The cast was admirably composed. Miss Hempel made a remarkably fine Euryanthe, and her impersonation deserves to be put down among the very best she has offered to New York. She alone commanded in sufficient measure not only the dramatic but the florid element in Weber's music, the union of which makes much of it so difficult. In beauty of voice and in the ingenuous and pathetic significance of her acting she was wholly admirable. It is not easy to recall more beautiful or expressive singing than her revelation of Emma's "secret" to Eglantine.

Eglantine is a "dramatic" part, and Mme. Ober did not overlook the fact. Much of her representation was very fine; some of it was overdone and tore the passion to tatters. Her dramatic intensity, too, sometimes got the better of her singing, to its manifest disadvantage, and her technique did not prove equal to singing properly the difficult florid passages that are given her in the overwrought scenes of the second act.

Mr. Sembach made a chivalrous and knightly figure of Adolar-his singing had much beauty in many passages, both in restrained and in full voice-more beauty and more style than many German tenors have been able to offer. The black and beetle-browed Lysiart of Mr. Weil was intelligent in a melodramatic conception, and there were numerous well-executed touches in his action. He sang some of the music well, especially the declamatory parts, but he too, found difficulties in some of the florid music. Mr. Middleton had no chance to emerge from the most conventional attributes of operatic kingship. His singing was acceptable.

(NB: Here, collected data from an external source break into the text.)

Relaxed surfaces of Hf2MgN (Cmcm)

Miller indices refer to the conventional cell with roughly a = 3.2 Å, b = 18.3 Å, c = 4.5 Å. A slab's termination, or an adsorbate's site, needn't be the most stable one. Unless it was free, the lattice is the bulk crystal's, which may come from another functional.

A (150) slab (20 Hf, 10 Mg and 10 N atoms), relaxed in r2SCAN:
40
Lattice="4.5463 0 0 0 12.1966 0 0 0 25.6723" pbc="T T F"
Mg 1.137 4.428 7.414
N 3.41 0.292 7.791
Hf 3.41 2.387 7.917
Hf 1.137 0.239 8.024
N 1.137 10.25 8.004
Hf 1.137 8.131 8.332
Hf 3.41 10.387 8.254
Mg 3.41 5.876 8.435
Mg 1.137 2.563 9.962
Hf 3.41 0.463 10.209
Hf 1.137 10.381 10.362
N 3.41 10.437 10.422
N 1.137 8.134 10.481
Hf 3.41 8.195 10.526
Hf 1.137 5.935 10.633
Mg 3.41 3.786 10.865
Mg 1.137 0.43 12.442
Hf 3.41 10.508 12.587
Hf 1.137 8.228 12.697
N 3.41 8.325 12.816
N 1.137 5.995 12.856
Hf 3.41 6.091 12.975
Hf 1.137 3.811 13.085
Mg 3.41 1.692 13.231
Mg 1.137 10.533 14.808
Hf 3.41 8.384 15.039
Hf 1.137 6.124 15.146
N 3.41 6.185 15.191
N 1.137 3.882 15.25
Hf 3.41 3.938 15.311
Hf 1.137 1.659 15.463
Mg 3.41 11.756 15.711
Mg 1.137 8.443 17.237
Hf 3.41 6.188 17.341
Hf 1.137 3.932 17.418
Hf 3.41 1.884 17.649
N 3.41 4.069 17.668
Hf 1.137 11.932 17.755
N 1.137 1.831 17.881
Mg 3.41 9.891 18.259

A (010) slab (8 Hf, 4 Mg and 4 N atoms), relaxed in r2SCAN:
16
Lattice="3.2179 0 0 0 4.5463 0 0 0 31.8221" pbc="T T F"
Mg 0 1.137 7.453
Hf 1.609 3.41 8.989
N 0 3.41 10.477
Hf 0 1.137 10.611
Hf 1.609 3.41 12.05
N 1.609 1.137 12.177
Hf 0 1.137 13.683
Mg 1.609 3.41 15.155
Mg 1.609 1.137 16.667
Hf 0 3.41 18.139
N 1.609 3.41 19.645
Hf 1.609 1.137 19.772
Hf 0 3.41 21.212
N 0 1.137 21.345
Hf 1.609 1.137 22.833
Mg 0 3.41 24.369

A (001) slab (12 Hf, 6 Mg and 6 N atoms), relaxed in r2SCAN:
24
Lattice="3.2179 0 0 -1.6089 9.1674 0 0 0 26.3658" pbc="T T F"
Mg 1.609 0.628 7.245
N 0 5.337 7.397
Hf 1.609 3.828 7.641
Hf 1.609 6.806 7.648
Hf 0 2.143 9.672
Mg 0 8.42 9.736
N 1.609 3.684 9.816
Hf 0 5.289 9.794
Mg 1.609 0.753 12.035
Hf 1.609 3.842 12.041
N 0 5.417 12.045
Hf 1.609 6.925 12.053
Hf 0 2.242 14.312
N 1.609 3.751 14.321
Hf 0 5.326 14.325
Mg 0 8.414 14.331
N 0 5.483 16.55
Mg 1.609 0.748 16.629
Hf 1.609 3.879 16.571
Hf 1.609 7.024 16.694
Hf 0 2.361 18.718
Hf 0 5.34 18.725
N 1.609 3.831 18.969
Mg 0 8.539 19.121

A (041) slab (16 Hf, 8 Mg and 8 N atoms), relaxed in r2SCAN:
32
Lattice="3.2179 0 0 -1.6089 12.9119 0 0 0 27.319" pbc="T T F"
Hf 0 3.035 7.652
Hf 1.609 5.583 8.027
Mg 0 8.176 8.348
N 1.609 1.798 8.569
Mg 0 10.97 8.945
N 0 4.588 9.147
Hf 0 0.781 9.621
Hf 1.609 3.474 10.241
Hf 0 6.11 10.78
Hf 1.609 8.839 11.089
Mg 0 11.524 11.663
N 1.609 5.024 11.913
N 0 7.844 12.242
Mg 1.609 1.298 12.316
Hf 0 4.001 13.003
Hf 1.609 6.754 13.392
Hf 0 9.359 13.927
Hf 1.609 12.112 14.316
Mg 1.609 1.904 15.003
N 1.609 8.269 15.077
N 0 11.09 15.406
Mg 1.609 4.589 15.656
Hf 0 7.275 16.23
Hf 1.609 10.003 16.539
Hf 0 12.639 17.078
Hf 0 2.421 17.698
N 1.609 11.526 18.172
Mg 1.609 5.143 18.374
N 1.609 1.403 18.75
Mg 1.609 7.938 18.971
Hf 0 10.53 19.292
Hf 0 0.166 19.667

A (031) slab (24 Hf, 12 Mg and 12 N atoms), relaxed in r2SCAN:
48
Lattice="3.2179 0 0 0 22.8513 0 0 0 26.8089" pbc="T T F"
Hf 0 3.47 7.57
Hf 1.609 5.988 8.247
N 1.609 2.113 8.324
Mg 1.609 20.994 8.345
Mg 0 8.576 8.888
Hf 0 0.955 9.216
N 0 4.85 9.226
Hf 1.609 16.531 9.599
Mg 0 11.322 10.004
Hf 1.609 3.611 10.184
N 0 15.141 10.31
Hf 0 18.981 10.341
Hf 0 6.185 11.013
Mg 1.609 21.518 11.106
Hf 1.609 13.962 11.16
N 1.609 17.787 11.32
Hf 1.609 8.889 11.676
Mg 1.609 1.229 12.017
N 1.609 4.966 12.01
Hf 0 16.53 12.25
N 0 7.746 12.667
Mg 0 11.506 12.824
Hf 0 3.835 12.984
Hf 1.609 19.056 13.144
Hf 1.609 6.509 13.665
Hf 0 21.73 13.825
Mg 0 14.059 13.985
N 0 17.819 14.142
Hf 0 9.035 14.559
Mg 1.609 1.484 14.792
N 1.609 20.598 14.799
Hf 1.609 16.676 15.133
N 1.609 7.778 15.489
Hf 1.609 11.603 15.649
Mg 1.609 4.047 15.703
Hf 0 19.379 15.796
Hf 0 6.584 16.468
N 0 10.424 16.499
Hf 1.609 21.954 16.625
Mg 0 14.243 16.805
Hf 1.609 9.034 17.21
Hf 0 1.758 17.593
N 0 20.715 17.583
Mg 0 16.989 17.921
N 1.609 0.601 18.485
Mg 1.609 4.57 18.464
Hf 1.609 19.577 18.562
Hf 0 22.094 19.239

A (281) slab (36 Hf, 18 Mg and 18 N atoms), relaxed in r2SCAN:
72
Lattice="9.6453 0 0 -2.6755 10.9931 0 0 0 26.2155" pbc="T T F"
Hf 3.155 10.437 7.673
Mg 7.533 7.147 7.778
Hf 0.599 8.635 7.931
N 6.256 1.473 7.958
Mg 0.086 5.276 8.108
N 1.036 10.689 8.091
Hf 6.912 3.386 8.407
Hf 4.243 1.685 8.783
Hf 1.669 0.081 8.931
Mg 3.262 7.616 8.92
Hf 5.907 9.421 9.147
N 2.112 2.208 9.164
N 9.175 0.433 9.396
Mg 5.448 5.97 9.478
Hf 2.678 4.232 9.642
Hf 0.021 2.484 9.848
Hf 7.031 0.855 10.012
Hf 1.646 10.104 10.331
N 7.508 3.053 10.422
Mg -1.051 8.459 10.453
Mg 1.149 6.806 10.618
N 4.841 1.229 10.806
Hf 8.055 5.146 10.832
Hf 5.361 3.355 11.158
Hf 2.663 1.714 11.397
Hf 6.971 10.933 11.628
N 3.215 3.879 11.705
Mg 4.307 9.316 11.742
Mg 6.456 7.649 11.948
N 0.515 2.071 11.997
Hf 3.761 5.99 12.089
Hf 1.074 4.213 12.388
Hf 8.039 2.586 12.535
Hf 5.359 0.805 12.851
N -1.081 4.745 12.91
Mg 0.007 10.154 13.043
Mg 2.14 8.484 13.173
N 5.904 2.9 13.305
Hf -0.536 6.84 13.364
Hf 6.429 5.059 13.68
Hf 3.749 3.432 13.827
Hf 1.061 1.655 14.127
N 4.308 5.574 14.218
Mg 5.336 10.989 14.267
N 1.608 3.766 14.511
Mg -2.16 9.321 14.474
Hf 4.821 7.705 14.587
Hf 2.16 5.931 14.819
Hf -0.538 4.29 15.057
Hf 6.413 2.499 15.384
N -0.018 6.415 15.409
Mg 3.674 0.839 15.597
N 6.96 4.591 15.793
Mg 3.198 10.179 15.763
Hf 0.501 8.534 15.885
Hf 7.437 6.79 16.204
Hf 4.802 5.16 16.367
Hf 2.145 3.413 16.573
Mg 9.02 1.675 16.738
N 5.293 7.212 16.819
N 2.711 5.437 17.052
Hf 5.885 9.217 17.068
Mg 1.56 0.029 17.296
Hf 3.154 7.564 17.284
Hf 0.58 5.96 17.432
Hf 7.556 4.259 17.808
Mg 4.737 2.369 18.107
N 1.111 7.949 18.124
N -1.433 6.172 18.258
Hf 1.548 10.003 18.285
Mg 6.935 0.498 18.437
Hf -1.008 8.201 18.542

A (131) slab (20 Hf, 10 Mg and 10 N atoms), relaxed in r2SCAN:
40
Lattice="5.5699 0 0 2.7886 9.9781 0 0 0 26.4929" pbc="T T F"
Hf 2.689 8.68 7.708
Hf 2.693 0.174 8.25
Mg 3.466 3.519 8.182
N 1.919 6.81 8.199
Mg 5.598 1.682 8.441
Hf 6.482 5.064 8.683
N 4.557 8.325 8.719
Hf 3.71 6.428 9.385
Hf 6.446 7.817 9.901
Mg 1.784 2.515 10.491
N 5.597 5.776 10.512
Hf 3.665 9.278 10.602
Mg 3.695 0.643 11.1
Hf 4.663 3.874 11.11
N 2.779 7.329 11.192
Hf 1.869 5.396 11.765
Hf 4.66 6.7 12.328
N 3.722 4.721 12.892
Mg 5.542 1.456 12.966
Hf 7.454 8.2 13.006
Hf 2.764 2.815 13.487
Mg 4.676 9.559 13.527
N 6.496 6.294 13.601
Hf 5.558 4.315 14.165
Hf 2.779 5.619 14.728
N 1.868 3.686 15.301
Mg 3.734 0.394 15.393
Hf 5.555 7.142 15.383
Hf 0.983 1.737 15.891
N 4.621 5.239 15.981
Mg 2.863 8.5 16.002
Hf 3.772 3.198 16.591
Hf 6.508 4.587 17.107
N 5.66 2.691 17.774
Hf 3.736 5.951 17.81
Mg 4.619 9.333 18.052
Hf 4.736 0.863 18.243
N 2.729 4.205 18.294
Mg 6.751 7.496 18.311
Hf 1.959 2.335 18.785

A (170) slab (24 Hf, 12 Mg and 12 N atoms), relaxed in r2SCAN:
48
Lattice="4.5463 0 0 0 14.5219 0 0 0 26.0152" pbc="T T F"
Mg 3.41 9.059 7.537
Hf 1.137 11.47 7.724
N 1.137 13.604 7.744
N 3.41 1.33 7.893
Hf 3.41 13.697 8.013
Hf 1.137 1.239 8.122
Mg 1.137 5.611 8.102
Hf 3.41 3.383 8.342
Mg 3.41 6.585 9.562
Hf 1.137 8.909 9.664
N 1.137 11.102 9.829
Hf 3.41 11.159 9.877
Hf 1.137 13.344 10.09
N 3.41 13.402 10.155
Hf 3.41 1.115 10.311
Mg 1.137 3.295 10.345
Mg 3.41 4.198 11.57
Hf 1.137 6.394 11.667
N 1.137 8.589 11.854
Hf 3.41 8.666 11.926
Hf 1.137 10.834 12.029
N 3.41 10.908 12.162
Hf 3.41 13.106 12.293
Mg 1.137 0.743 12.467
Mg 3.41 1.753 13.549
Hf 1.137 3.911 13.722
N 1.137 6.11 13.853
Hf 3.41 6.184 13.986
Hf 1.137 8.352 14.09
N 3.41 8.429 14.161
Hf 3.41 10.624 14.348
Mg 1.137 12.819 14.445
Hf 1.137 1.38 15.704
Mg 3.41 13.723 15.67
N 1.137 3.615 15.86
Hf 3.41 3.673 15.925
Hf 1.137 5.859 16.138
N 3.41 5.915 16.186
Hf 3.41 8.108 16.351
Mg 1.137 10.433 16.453
Hf 1.137 13.634 17.673
Hf 3.41 1.257 17.893
Mg 3.41 11.407 17.913
Hf 1.137 3.321 18.003
N 1.137 1.166 18.122
N 3.41 3.414 18.271
Hf 3.41 5.548 18.291
Mg 1.137 7.958 18.478

A (083) slab (36 Hf, 18 Mg and 18 N atoms), relaxed in r2SCAN:
72
Lattice="3.2179 0 0 -1.6089 32.9707 0 0 0 27.8088" pbc="T T F"
Hf 0 3.724 7.536
Mg 0 31.336 7.933
N 1.609 2.322 8.204
Hf 1.609 6.189 8.376
Hf 0 26.653 8.906
Hf 0 1.113 9.023
Mg 0 8.728 9.171
N 0 4.992 9.277
Mg 1.609 21.251 9.346
N 1.609 25.237 9.568
Hf 1.609 29.108 9.718
Hf 1.609 3.691 10.154
Hf 1.609 16.64 10.314
Mg 0 11.4 10.442
Hf 0 24.018 10.378
N 0 27.894 10.656
Mg 0 31.628 10.72
N 0 15.21 10.945
Hf 0 6.202 11.15
Hf 0 19.053 11.189
Hf 1.609 26.599 11.528
Hf 1.609 13.985 11.73
Mg 1.609 1.173 11.825
Hf 1.609 8.858 11.973
N 1.609 4.92 12.067
N 1.609 17.805 12.098
Mg 1.609 21.56 12.121
Hf 0 29.095 12.553
N 0 7.655 12.894
Hf 0 3.722 12.958
Hf 0 16.493 12.956
Mg 1.609 24.072 13.189
Mg 0 11.414 13.262
N 1.609 27.802 13.455
Hf 1.609 31.702 13.473
Hf 1.609 6.357 13.816
Hf 1.609 18.967 13.992
Hf 0 26.593 14.336
N 0 30.492 14.354
Mg 0 13.91 14.547
Mg 1.609 1.252 14.619
Hf 0 8.831 14.853
N 0 17.669 14.915
Hf 0 21.602 14.851
Hf 1.609 29.2 15.256
Mg 1.609 3.764 15.688
N 1.609 7.519 15.711
N 1.609 20.404 15.742
Hf 1.609 16.465 15.836
Mg 1.609 24.151 15.984
Hf 1.609 11.339 16.079
Hf 0 31.696 16.281
Hf 0 6.271 16.62
Hf 0 19.122 16.659
N 0 10.113 16.863
Mg 1.609 26.666 17.088
N 1.609 30.4 17.153
Hf 0 1.306 17.431
Mg 0 13.923 17.367
Hf 1.609 8.684 17.495
Hf 1.609 21.633 17.655
Hf 0 29.187 18.09
N 1.609 0.087 18.24
Mg 1.609 4.073 18.463
N 0 20.332 18.532
Mg 0 16.596 18.637
Hf 0 24.211 18.785
Hf 1.609 31.641 18.903
Hf 1.609 19.135 19.433
N 1.609 23.002 19.605
Mg 1.609 26.959 19.876
Hf 0 21.6 20.273

A (021) slab (12 Hf, 6 Mg and 6 N atoms), relaxed in r2SCAN:
24
Lattice="3.2179 0 0 -1.6089 10.2328 0 0 0 25.8544" pbc="T T F"
Mg 0 7.142 7.331
Hf 0 2.317 7.643
N 1.609 0.821 8.111
Hf 1.609 4.644 8.779
Hf 1.609 9.742 8.754
N 0 3.314 9.541
Mg 0 7.023 10.116
Hf 1.609 1.907 10.232
Mg 0 9.384 11.534
Hf 0 4.242 11.583
N 1.609 2.832 12.302
Hf 1.609 6.706 12.851
Hf 0 1.507 13.004
N 0 5.381 13.553
Hf 1.609 3.971 14.272
Mg 0 9.061 14.32
Hf 0 6.306 15.623
Mg 1.609 1.19 15.739
N 1.609 4.899 16.313
Hf 0 3.569 17.075
Hf 1.609 8.704 17.101
N 0 7.392 17.744
Hf 1.609 5.896 18.212
Mg 1.609 1.071 18.524

A (101) slab (32 Hf, 16 Mg and 16 N atoms), relaxed in r2SCAN:
64
Lattice="5.5699 0 0 0 18.3347 0 0 0 24.1928" pbc="T T F"
Mg 4.313 9.936 7.622
Hf 1.714 11.514 7.584
Hf 4.542 13.069 7.58
Hf 1.757 14.433 7.58
Hf 4.499 15.988 7.584
Mg 1.528 17.566 7.622
N 1.86 3.667 7.768
N 4.645 5.501 7.768
Mg 3.866 0.693 8.527
Mg 1.081 8.474 8.527
Hf 3.725 3.907 8.656
Hf 0.94 5.26 8.656
Hf 1.022 2.194 8.807
Hf 3.806 6.973 8.807
N 0.844 12.891 8.935
N 3.629 14.611 8.935
N 0.036 3.768 10.031
N 2.821 5.399 10.031
Hf 5.478 11.399 10.178
Hf 2.741 13.032 10.179
Hf 5.526 14.47 10.179
Hf 2.693 16.103 10.178
Mg 2.626 9.954 10.3
Mg 5.411 17.548 10.3
Mg 1.92 0.742 11.326
Hf 4.637 2.235 11.326
Hf 1.852 6.933 11.326
Mg 4.705 8.425 11.326
Hf 1.875 3.861 11.393
Hf 4.66 5.307 11.393
N 4.593 12.897 11.529
N 1.808 14.605 11.529
N 3.754 3.73 12.663
N 0.969 5.438 12.663
Hf 0.902 13.028 12.8
Hf 3.687 14.474 12.8
Mg 0.858 9.909 12.866
Hf 3.711 11.402 12.867
Hf 0.926 16.1 12.867
Mg 3.643 17.593 12.866
Mg 0.152 0.787 13.893
Mg 2.937 8.381 13.893
Hf 2.87 2.231 14.015
Hf 0.036 3.865 14.014
Hf 2.821 5.303 14.014
Hf 0.085 6.936 14.015
N 2.742 12.936 14.162
N 5.527 14.566 14.162
N 1.934 3.723 15.258
N 4.719 5.444 15.258
Hf 1.756 11.361 15.386
Hf 4.541 16.141 15.386
Hf 4.623 13.074 15.536
Hf 1.838 14.428 15.536
Mg 4.482 9.86 15.666
Mg 1.697 17.642 15.666
N 0.918 12.834 16.425
N 3.702 14.668 16.425
Mg 4.034 0.769 16.571
Hf 1.063 2.346 16.609
Hf 3.806 3.902 16.612
Hf 1.021 5.266 16.612
Hf 3.848 6.821 16.609
Mg 1.249 8.398 16.571

A (111) slab (16 Hf, 8 Mg and 8 N atoms), relaxed in r2SCAN with the first 14 atoms held:
32
Lattice="5.5699 0 0 0.9295 9.2609 0 0 0 24.7628" pbc="T T F"
N 4.642 5.469 10.34
Mg 3.713 0.656 10.977
Hf 0.928 2.115 11.186
Hf 3.713 3.726 11.417
Hf 0.928 5.162 11.623
Hf 3.713 6.774 11.854
Mg 0.928 8.233 12.063
N 5.568 3.42 12.7
N 2.783 5.096 12.94
Mg 1.854 0.283 13.577
Hf 4.639 1.742 13.786
Hf 1.854 3.354 14.017
Hf 4.639 4.79 14.223
Hf 1.854 6.401 14.454
N 3.65 4.058 7.819
N 0.876 5.884 8.082
Mg 5.355 0.999 8.394
Hf 2.723 2.501 8.624
Hf 5.522 4.179 8.732
Hf 2.747 5.53 8.924
Hf 5.574 7.2 9.286
Mg 2.833 8.632 9.358
N 1.843 3.844 10.076
Mg 4.684 7.867 14.666
N 3.711 3.035 15.24
N 0.94 4.732 15.482
Hf 2.764 1.405 16.323
Mg 6.427 9.158 16.399
Hf 5.562 3.01 16.581
Hf 2.793 4.36 16.792
Hf 5.628 5.934 17.001
Mg 3.016 7.486 17.247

The chorus earned special praise by the flexibility, power and well-modulated pianissimos of its singing. There was a scenic setting for the opera of real beauty and appropriateness; the hall in the royal castle in the first scene is especially rich; the rocky pass of the last act and the castle garden and the open space in front of the castle in different ways show fine and picturesque landscape effects. And there should be mention of the rich costuming of the chorus.